Mandy is fifteen and she’s an on-again, off-again photographer. When she’s shooting, she primarily works with her Pentax *ist DS2, and while most of her photographs are ‘available light’ she’s also learned to use flash sources, particularly for portrait and ‘product’ photography. She has an interesting perspective and, already, a good eye for detail. With Bryan as teacher, she’s begun to use Lightroom for post processing, and did a series of really interesting winter macros last year. One of Mandy’s goals is a career taking photos and writing articles for National Geographic. Another goal is to buy a van and travel around North America writing a book. I’m not sure either of those is a great choice, but no matter what direction she heads, it will be fun to watch her photography improve over the next few years.
Bryan grew up in the New Orleans area and got an engineering degree before moving to central Arkansas. Though bitten by the photo bug as a teenager, his photography skill was mostly dormant inside a cheap point-and-shoot camera until he enrolled in a course at the Museum School (part of the Arkansas Arts Center) in 2006. Under the guidance of Rita Henry, he rediscovered 35mm photography and built up his darkroom processing skills. Bryan still owns (and occasionally uses) 35mm film cameras, along with pinhole and twin lens reflex cameras. But now, he shoots mostly in digital, primarily with a Nikon D7000, and uses Lightroom and Photoshop for post processing.

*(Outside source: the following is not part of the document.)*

"by_charge": {"+1": {"is_settled": false, "nearest_atoms_Å": {"N": [1.95, 1.95, 1.97, 2.02]}, "guest_off_its_site_Å": 0.09, "largest_move_of_a_host_atom_Å": 0.27, "percent_of_the_trapped_carrier_on_the_guest": 2}, "0": {"no_atom_moved_in_this_functional": true, "nearest_atoms_Å": {"N": [1.96, 1.96, 1.97, 1.98]}, "guest_off_its_site_Å": 0.1, "largest_move_of_a_host_atom_Å": 0.27, "the_cell's_moment_μB": 0, "highest_filled_orbital": {"eV": -0.25, "percent_on_the_guest": 0}, "lowest_empty_orbital": {"eV": 4.89, "percent_on_the_guest": 35}}, "-2": {"nearest_atoms_Å": {"N": [2.12, 2.15, 2.15, 2.56]}, "guest_off_its_site_Å": 1.78, "largest_move_of_a_host_atom_Å": 0.28, "the_cell's_moment_μB": 0, "highest_filled_orbital": {"eV": 1.48, "percent_on_the_guest": 48}, "lowest_empty_orbital": {"eV": 5.19, "percent_on_the_guest": 43}}}}, "HSE06": {"moments_and_shares": "Hirshfeld's and Voronoi's, in our DFT code", "nearest_atoms_of_the_replaced_atom_Å": {"N": [1.73, 1.73, 1.74, 1.74]}, "by_charge": {"0": {"nearest_atoms_Å": {"N": [1.96, 1.96, 1.96, 1.98]}, "guest_off_its_site_Å": 0.08, "largest_move_of_a_host_atom_Å": 0.26, "the_cell's_moment_μB": 0, "highest_filled_orbital": {"eV": -0.29, "percent_on_the_guest": 0}, "lowest_empty_orbital": {"eV": 5.84, "percent_on_the_guest": 21}}, "-2": {"nearest_atoms_Å": {"N": [2.11, 2.16, 2.16, 2.58]}, "guest_off_its_site_Å": 1.8, "largest_move_of_a_host_atom_Å": 0.28, "the_cell's_moment_μB": 0, "highest_filled_orbital": {"eV": 1.65, "percent_on_the_guest": 40}, "lowest_empty_orbital": {"eV": 5.96, "percent_on_the_guest": 25}}}}, "DD-RSH-CAM": {"moments_and_shares": "Hirshfeld's and Voronoi's, in our DFT code", "nearest_atoms_of_the_replaced_atom_Å": {"N": [1.73, 1.74, 1.74, 1.74]}, "by_charge": {"+1": {"is_settled": false, "nearest_atoms_Å": {"N": [1.94, 1.95, 1.96, 2.04]}, "guest_off_its_site_Å": 0.11, "largest_move_of_a_host_atom_Å": 0.27, "the_cell's_moment_μB": 1, "moment_on_the_guest_μB": 0.01, "highest_filled_orbital": {"eV": -0.38, "percent_on_the_guest": 0}, "lowest_empty_orbital": {"eV": 2.22, "percent_on_the_guest": 2}}, "0": {"is_settled": false, "nearest_atoms_Å": {"N": [1.96, 1.96, 1.96, 1.97]}, "guest_off_its_site_Å": 0.08, "largest_move_of_a_host_atom_Å": 0.26, "the_cell's_moment_μB": 0, "highest_filled_orbital": {"eV": -0.29, "percent_on_the_guest": 0}, "lowest_empty_orbital": {"eV": 6.98, "percent_on_the_guest": 20}}, "-2": {"is_settled": false, "nearest_atoms_Å": {"N": [2.1, 2.15, 2.15, 2.57]}, "guest_off_its_site_Å": 1.77, "largest_move_of_a_host_atom_Å": 0.29, "the_cell's_moment_μB": 0, "highest_filled_orbital": {"eV": 1.96, "percent_on_the_guest": 42}, "lowest_empty_orbital": {"eV": 7.1, "percent_on_the_guest": 23}}, "-4": {"is_settled": false, "nearest_atoms_Å": {"N": [2.1, 2.15, 2.16, 2.57]}, "guest_off_its_site_Å": 1.71, "largest_move_of_a_host_atom_Å": 0.34, "the_cell's_moment_μB": 0, "highest_filled_orbital": {"eV": 2.81, "percent_on_the_guest": 0}, "lowest_empty_orbital": {"eV": 6.77, "percent_on_the_guest": 25}}}}}, "structure": {"host": {"relaxed_in": "r²SCAN", "relaxed_by": "our DFT code", "cell": {"a": 7.606, "c": 2.906}, "sites": [["Si", "6h", 0.1754, 0.406, 0.25], ["N", "2c", "1/3", "2/3", 0.25], ["N", "6h", 0.3303, 0.2991, 0.25]], "starting_structure": "a measured one from the Crystallography Open Database"}, "defect_in_r²SCAN": {"supercell_vectors_Å": [[3.803, -6.587, 5.812], [-7.606, 0.0, 5.812], [-3.803, -6.587, -5.812]], "the_16_nearest_atoms_from_the_guest_by_charge_Å": {"+1, not settled": [["N", -0.86, -0.53, 1.67], ["N", -0.86, -0.52, -1.68], ["N", 1.84, -0.71, 0.0], ["N", 0.31, 2.0, -0.01], ["Si", 0.08, 0.03, -2.97], ["Si", 0.07, 0.01, 2.97], ["N", -2.46, 1.75, 0.0], ["Si", -2.23, -1.52, 1.5], ["Si", -2.23, -1.52, -1.51], ["Si", -1.18, 2.92, 0.0], ["Si", 2.56, -1.13, -1.48], ["Si", 2.57, -1.12, 1.48], ["N", -2.12, -2.4, -0.01], ["Si", 1.99, 2.56, -0.01], ["N", 0.27, 1.74, 2.8], ["N", 0.29, 1.76, -2.79]], "0": [["N", 0.33, 1.94, 0.01], ["N", -0.83, -0.61, 1.67], ["N", -0.84, -0.59, -1.68], ["N", 1.82, -0.78, 0.0], ["N", -2.43, 1.67, 0.0], ["Si", 0.09, -0.03, -2.98], ["Si", 0.09, -0.05, 2.98], ["Si", -1.11, 2.82, 0.0], ["Si", -2.21, -1.59, 1.5], ["Si", -2.2, -1.59, -1.51], ["Si", 1.95, 2.45, -0.01], ["Si", 2.56, -1.19, 1.47], ["Si", 2.56, -1.19, -1.48], ["N", -2.1, -2.48, 0.0], ["N", 0.28, 1.67, 2.9], ["N", 0.31, 1.68, -2.88]], "-2": [["N", 1.78, 1.15, 0.01], ["N", -0.97, 1.12, 1.56], ["N", -0.99, 1.13, -1.55], ["N", -2.47, -0.69, 0.0], ["Si", -2.41, 0.26, 1.5], ["Si", -2.42, 0.25, -1.51], ["Si", 2.46, 0.67, -1.44], ["Si", 2.47, 0.67, 1.46], ["N", 2.57, -1.09, -1.45], ["N", 2.58, -1.09, 1.47], ["Si", -2.11, -2.41, 0.0], ["Si", 2.56, -2.04, 0.01], ["Si", -0.11, 1.75, -2.83], ["Si", -0.08, 1.73, 2.84], ["N", 1.19, -3.12, 0.01], ["N", 1.52, 1.08, -2.86]]}}}, "notes": {"on all the methods": ["Charges from +2 to −4 were calculated, in a supercell of 84 atoms whose images lie 9.6 Å apart. There, at one mean-value k-point, away from Γ, VASP relaxed 64 defect structures with PBEsol, and then, with r²SCAN, the best at each charge that the defect held. A relaxation stops, often at its first step in the second functional, once it is predicted to gain under 4 meV more in the first or 8 meV in the second, and that gain is counted. One that runs out of steps may have up to 50 meV left. The size correction (after Kumagai and Oba) uses a static permittivity of 7.7 to 7.8 by axis. Of the structures in PBEsol, 28 began from random distortions, at charges of 0, −2 and −4. Where PBEsol left other forms near the best there, the lowest few were relaxed in r²SCAN too. That stage found no clearly lower state that is counted. Since the first supercell's size can decide between close structures, one more of them, at a charge of −4, was relaxed in r²SCAN in a larger one too. No clearly lower state came of that.", "An electron that might trap itself beside it wasn't sought.", "Only the nearest neighbours are listed, so longer bonds may be left out.", "Every value leaves out spin–orbit coupling, which in r²SCAN hardly changes the host's gap.", "The host was relaxed with its symmetry kept. On a coarser k-mesh that both codes took, VASP's gap with the supercell's PAW files differs from our DFT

I (Aly) have always enjoyed taking pictures. As a child I remember having a strong desire to document the interesting things I saw. (The other day I ran across an interview with a woman who said that as a child she was given a Brownie camera. “It wasn’t photography I was interested in. I wanted to look inside myself.” I understood that.) In junior high, I was given a whole box of darkroom chemicals but found my darkroom career cut short when it became immediately apparent that I was allergic to fixer. I got a used Olympus OM2000 as a high school graduation present. Several cameras later, today I use a Canon G9, which is a good compromise between “compact” and “manual.” And, in a pinch, I’m grateful for my iPhone camera. I’ve done far more writing than picture-taking in the past few years, and I admit that I could still use a lot of work on the more technical aspects of photography. And on patience.